Problem to work on: According to the forum post about parsing dump data with a Perl regex, which pattern allows for a little bit of simplification in the update?

Page excerpt:

Here's one possible regex approach using named captures (perlre) and %+. However, it's starting to get a little complex, so the line-based state machine type approach from Corion's post is starting to look a little better in this case (I gave some more examples of the state machine approach in this thread).
use warnings;
use strict;
use Data::Dump;
local $/ = "\n\n\n";
while (<DATA>) {
# clobber the header
s/ ^ \s* Dumpdata\s+example \s* \n \s* -+ \s* \n //msx
or next;
my %row;
$row{$+{key}} = $+{val}
while m{
(?: # the very first key doesn't need colon
\A \s* (?<key> \w+ )
# but the other keys need colons
| ^ \s* (?<key> \w+ : )
) \s+
# values should end at the next key
(?<val> (?: (?!^\s*\w+:) . )+ )
}xmsg;
s/\s+/ /g for values %row;
dd \%row;
}
__DATA__
Dumpdata example
-----------------
Warning bad news here
Detail: Some really nice infos these are
Info: This is a problem
but there is a solution
Dumpdata example
-----------------
Warning test
Detail: foo
bar
Info: quz
baz
Spec: blah
Output:
{
"Detail:" => "Some really nice infos these are ",
"Info:" => "This is a problem but there is a solution ",
"Warning" => "bad news here ",
}
{
"Detail:" => "foo bar ",
"Info:" => "quz baz ",
"Spec:" => "blah ",
"Warning" => "test ",
}
Update: Using the "branch reset" pattern (?|...) allows for a little bit of simplification:
my %row = m{
(?| \A \s* ( \w+ )
| ^ \s* ( \w+ : ) ) \s+
( (?: (?!^\s*\w+:) . )+ )
}xmsg;

Material shown:
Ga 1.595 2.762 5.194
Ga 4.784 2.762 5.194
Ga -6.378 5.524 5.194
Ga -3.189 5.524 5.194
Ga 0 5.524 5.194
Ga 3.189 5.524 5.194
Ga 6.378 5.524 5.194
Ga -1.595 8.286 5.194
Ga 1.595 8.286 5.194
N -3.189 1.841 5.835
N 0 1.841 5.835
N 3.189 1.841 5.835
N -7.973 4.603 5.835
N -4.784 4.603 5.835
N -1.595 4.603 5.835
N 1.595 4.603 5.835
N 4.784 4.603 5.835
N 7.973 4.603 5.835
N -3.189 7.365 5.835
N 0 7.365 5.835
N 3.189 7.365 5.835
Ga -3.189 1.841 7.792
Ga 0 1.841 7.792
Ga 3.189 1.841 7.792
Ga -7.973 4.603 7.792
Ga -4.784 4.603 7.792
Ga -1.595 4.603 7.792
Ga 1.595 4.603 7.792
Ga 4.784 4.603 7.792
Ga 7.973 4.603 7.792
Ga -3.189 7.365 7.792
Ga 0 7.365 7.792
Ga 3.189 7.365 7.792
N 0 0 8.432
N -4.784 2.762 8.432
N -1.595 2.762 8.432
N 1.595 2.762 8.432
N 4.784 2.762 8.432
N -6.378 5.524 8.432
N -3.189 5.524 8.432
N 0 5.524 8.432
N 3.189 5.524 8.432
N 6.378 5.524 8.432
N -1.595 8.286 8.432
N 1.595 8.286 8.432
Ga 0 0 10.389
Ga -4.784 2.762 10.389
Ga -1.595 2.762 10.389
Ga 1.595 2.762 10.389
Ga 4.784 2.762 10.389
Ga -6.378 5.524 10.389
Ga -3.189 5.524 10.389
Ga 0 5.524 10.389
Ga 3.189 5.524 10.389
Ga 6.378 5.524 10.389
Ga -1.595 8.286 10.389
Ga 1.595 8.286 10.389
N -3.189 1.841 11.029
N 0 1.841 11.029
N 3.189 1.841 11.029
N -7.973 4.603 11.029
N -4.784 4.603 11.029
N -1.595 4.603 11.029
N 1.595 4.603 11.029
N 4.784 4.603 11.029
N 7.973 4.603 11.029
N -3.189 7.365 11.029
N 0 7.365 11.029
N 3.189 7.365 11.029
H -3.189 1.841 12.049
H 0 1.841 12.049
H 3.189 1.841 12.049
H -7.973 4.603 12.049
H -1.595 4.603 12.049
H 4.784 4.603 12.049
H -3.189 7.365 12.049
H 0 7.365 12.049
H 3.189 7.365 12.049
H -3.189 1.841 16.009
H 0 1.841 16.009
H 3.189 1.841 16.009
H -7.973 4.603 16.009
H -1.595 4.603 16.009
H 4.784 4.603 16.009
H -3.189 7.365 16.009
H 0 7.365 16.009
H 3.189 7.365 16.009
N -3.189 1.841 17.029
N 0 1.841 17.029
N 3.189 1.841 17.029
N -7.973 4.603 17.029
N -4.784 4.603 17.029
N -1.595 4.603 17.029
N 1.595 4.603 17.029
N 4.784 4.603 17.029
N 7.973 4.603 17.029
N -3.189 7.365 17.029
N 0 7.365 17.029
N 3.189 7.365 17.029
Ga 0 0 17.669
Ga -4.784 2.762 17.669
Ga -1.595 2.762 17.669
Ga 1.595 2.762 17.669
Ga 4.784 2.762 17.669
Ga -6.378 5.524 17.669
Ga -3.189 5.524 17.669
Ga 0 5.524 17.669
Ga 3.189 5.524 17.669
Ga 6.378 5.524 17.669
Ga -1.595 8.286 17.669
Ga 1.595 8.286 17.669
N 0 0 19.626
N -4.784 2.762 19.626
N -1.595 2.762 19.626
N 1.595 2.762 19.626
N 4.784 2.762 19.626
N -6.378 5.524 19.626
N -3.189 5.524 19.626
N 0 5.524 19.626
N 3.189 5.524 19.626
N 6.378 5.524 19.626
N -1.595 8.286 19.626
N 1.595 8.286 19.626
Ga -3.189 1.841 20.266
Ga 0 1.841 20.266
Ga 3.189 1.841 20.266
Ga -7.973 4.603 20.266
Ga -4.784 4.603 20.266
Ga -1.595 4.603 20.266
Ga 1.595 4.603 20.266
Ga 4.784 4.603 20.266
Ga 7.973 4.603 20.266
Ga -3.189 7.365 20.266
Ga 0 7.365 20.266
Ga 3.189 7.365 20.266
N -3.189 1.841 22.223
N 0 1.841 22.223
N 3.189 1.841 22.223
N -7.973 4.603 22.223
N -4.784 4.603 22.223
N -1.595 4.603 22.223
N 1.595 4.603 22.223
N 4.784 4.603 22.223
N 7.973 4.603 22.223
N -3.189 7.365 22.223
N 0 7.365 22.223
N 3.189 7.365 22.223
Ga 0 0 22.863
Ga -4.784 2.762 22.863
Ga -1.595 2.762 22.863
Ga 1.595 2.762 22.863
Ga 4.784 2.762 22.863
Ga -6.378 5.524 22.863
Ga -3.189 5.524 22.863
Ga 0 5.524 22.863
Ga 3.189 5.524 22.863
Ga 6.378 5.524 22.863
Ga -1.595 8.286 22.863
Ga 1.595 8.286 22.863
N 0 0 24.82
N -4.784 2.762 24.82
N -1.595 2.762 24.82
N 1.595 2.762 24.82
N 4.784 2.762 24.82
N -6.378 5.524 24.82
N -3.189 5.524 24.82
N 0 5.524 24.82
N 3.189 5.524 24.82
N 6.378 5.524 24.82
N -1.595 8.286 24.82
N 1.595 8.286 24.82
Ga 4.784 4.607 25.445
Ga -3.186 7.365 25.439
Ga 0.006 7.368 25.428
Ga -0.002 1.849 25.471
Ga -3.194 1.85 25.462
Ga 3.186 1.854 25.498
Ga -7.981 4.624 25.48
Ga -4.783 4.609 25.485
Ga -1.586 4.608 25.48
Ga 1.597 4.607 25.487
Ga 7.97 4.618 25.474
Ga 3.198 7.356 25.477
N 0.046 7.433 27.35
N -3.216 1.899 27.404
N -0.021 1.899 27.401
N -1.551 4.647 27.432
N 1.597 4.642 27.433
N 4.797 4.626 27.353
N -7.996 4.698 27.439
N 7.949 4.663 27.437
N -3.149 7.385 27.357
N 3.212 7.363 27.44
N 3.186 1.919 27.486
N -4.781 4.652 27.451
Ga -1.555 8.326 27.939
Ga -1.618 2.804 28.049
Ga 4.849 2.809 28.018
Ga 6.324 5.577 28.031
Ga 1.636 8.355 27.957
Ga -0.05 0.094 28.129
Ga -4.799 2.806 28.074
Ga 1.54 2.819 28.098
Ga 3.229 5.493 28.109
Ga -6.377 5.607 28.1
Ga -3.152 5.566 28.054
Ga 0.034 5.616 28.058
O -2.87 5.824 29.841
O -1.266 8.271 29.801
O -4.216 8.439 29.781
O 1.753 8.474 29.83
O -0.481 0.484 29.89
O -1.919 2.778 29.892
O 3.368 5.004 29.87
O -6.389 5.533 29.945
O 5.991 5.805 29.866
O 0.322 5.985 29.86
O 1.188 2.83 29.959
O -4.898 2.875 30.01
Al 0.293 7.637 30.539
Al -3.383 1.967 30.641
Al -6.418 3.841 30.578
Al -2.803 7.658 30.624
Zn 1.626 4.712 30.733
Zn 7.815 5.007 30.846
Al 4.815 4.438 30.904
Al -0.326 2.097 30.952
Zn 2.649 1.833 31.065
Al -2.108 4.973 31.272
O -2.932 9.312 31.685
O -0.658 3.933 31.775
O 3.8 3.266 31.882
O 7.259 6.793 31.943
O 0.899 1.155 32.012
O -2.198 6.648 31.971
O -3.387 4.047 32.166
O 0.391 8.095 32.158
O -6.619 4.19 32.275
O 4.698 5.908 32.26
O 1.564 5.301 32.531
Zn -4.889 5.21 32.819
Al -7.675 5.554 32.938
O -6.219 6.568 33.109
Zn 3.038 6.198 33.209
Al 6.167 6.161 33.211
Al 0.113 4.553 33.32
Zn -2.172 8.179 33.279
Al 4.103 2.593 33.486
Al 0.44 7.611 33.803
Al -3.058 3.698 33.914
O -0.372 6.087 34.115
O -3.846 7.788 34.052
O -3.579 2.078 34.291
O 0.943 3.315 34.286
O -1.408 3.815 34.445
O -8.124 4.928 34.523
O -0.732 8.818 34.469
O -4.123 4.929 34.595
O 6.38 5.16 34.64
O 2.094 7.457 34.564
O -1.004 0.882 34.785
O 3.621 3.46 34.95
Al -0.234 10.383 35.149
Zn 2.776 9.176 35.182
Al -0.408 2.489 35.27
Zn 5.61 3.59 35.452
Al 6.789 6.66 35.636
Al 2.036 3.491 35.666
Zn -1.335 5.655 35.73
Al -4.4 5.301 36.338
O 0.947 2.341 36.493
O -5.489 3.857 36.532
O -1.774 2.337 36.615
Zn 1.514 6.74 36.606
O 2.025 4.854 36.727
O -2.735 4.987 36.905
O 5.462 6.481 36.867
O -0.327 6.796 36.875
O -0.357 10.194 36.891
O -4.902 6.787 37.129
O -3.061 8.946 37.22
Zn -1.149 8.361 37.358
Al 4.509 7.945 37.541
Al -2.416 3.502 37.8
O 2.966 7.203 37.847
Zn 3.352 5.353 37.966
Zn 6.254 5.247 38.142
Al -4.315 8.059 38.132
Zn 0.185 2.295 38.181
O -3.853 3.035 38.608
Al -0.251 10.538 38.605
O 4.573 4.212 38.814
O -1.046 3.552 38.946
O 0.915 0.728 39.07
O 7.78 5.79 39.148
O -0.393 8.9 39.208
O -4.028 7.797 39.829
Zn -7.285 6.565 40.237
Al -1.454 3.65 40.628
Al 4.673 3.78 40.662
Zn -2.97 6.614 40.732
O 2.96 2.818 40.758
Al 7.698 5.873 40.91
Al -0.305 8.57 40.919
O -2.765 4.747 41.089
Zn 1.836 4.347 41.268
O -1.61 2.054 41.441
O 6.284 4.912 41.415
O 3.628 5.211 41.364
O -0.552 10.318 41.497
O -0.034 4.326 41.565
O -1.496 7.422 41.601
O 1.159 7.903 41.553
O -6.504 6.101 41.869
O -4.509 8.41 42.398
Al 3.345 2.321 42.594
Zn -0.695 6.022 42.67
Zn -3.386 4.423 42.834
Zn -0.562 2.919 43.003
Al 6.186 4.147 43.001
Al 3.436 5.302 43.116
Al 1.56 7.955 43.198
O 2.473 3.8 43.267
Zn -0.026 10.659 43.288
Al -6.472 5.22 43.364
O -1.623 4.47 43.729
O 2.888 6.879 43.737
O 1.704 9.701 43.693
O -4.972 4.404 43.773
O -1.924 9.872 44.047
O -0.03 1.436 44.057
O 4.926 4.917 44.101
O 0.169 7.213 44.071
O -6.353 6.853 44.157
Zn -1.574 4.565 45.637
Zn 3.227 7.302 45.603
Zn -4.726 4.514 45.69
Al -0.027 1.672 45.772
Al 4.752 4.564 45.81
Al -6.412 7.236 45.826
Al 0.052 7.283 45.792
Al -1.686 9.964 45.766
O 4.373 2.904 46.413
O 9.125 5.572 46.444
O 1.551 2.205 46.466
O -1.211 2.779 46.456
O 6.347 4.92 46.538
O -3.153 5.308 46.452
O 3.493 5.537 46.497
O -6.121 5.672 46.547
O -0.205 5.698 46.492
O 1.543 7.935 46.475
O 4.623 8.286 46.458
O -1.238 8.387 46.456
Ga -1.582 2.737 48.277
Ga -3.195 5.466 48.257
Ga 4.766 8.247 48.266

Response below: The "branch reset" pattern (?|...).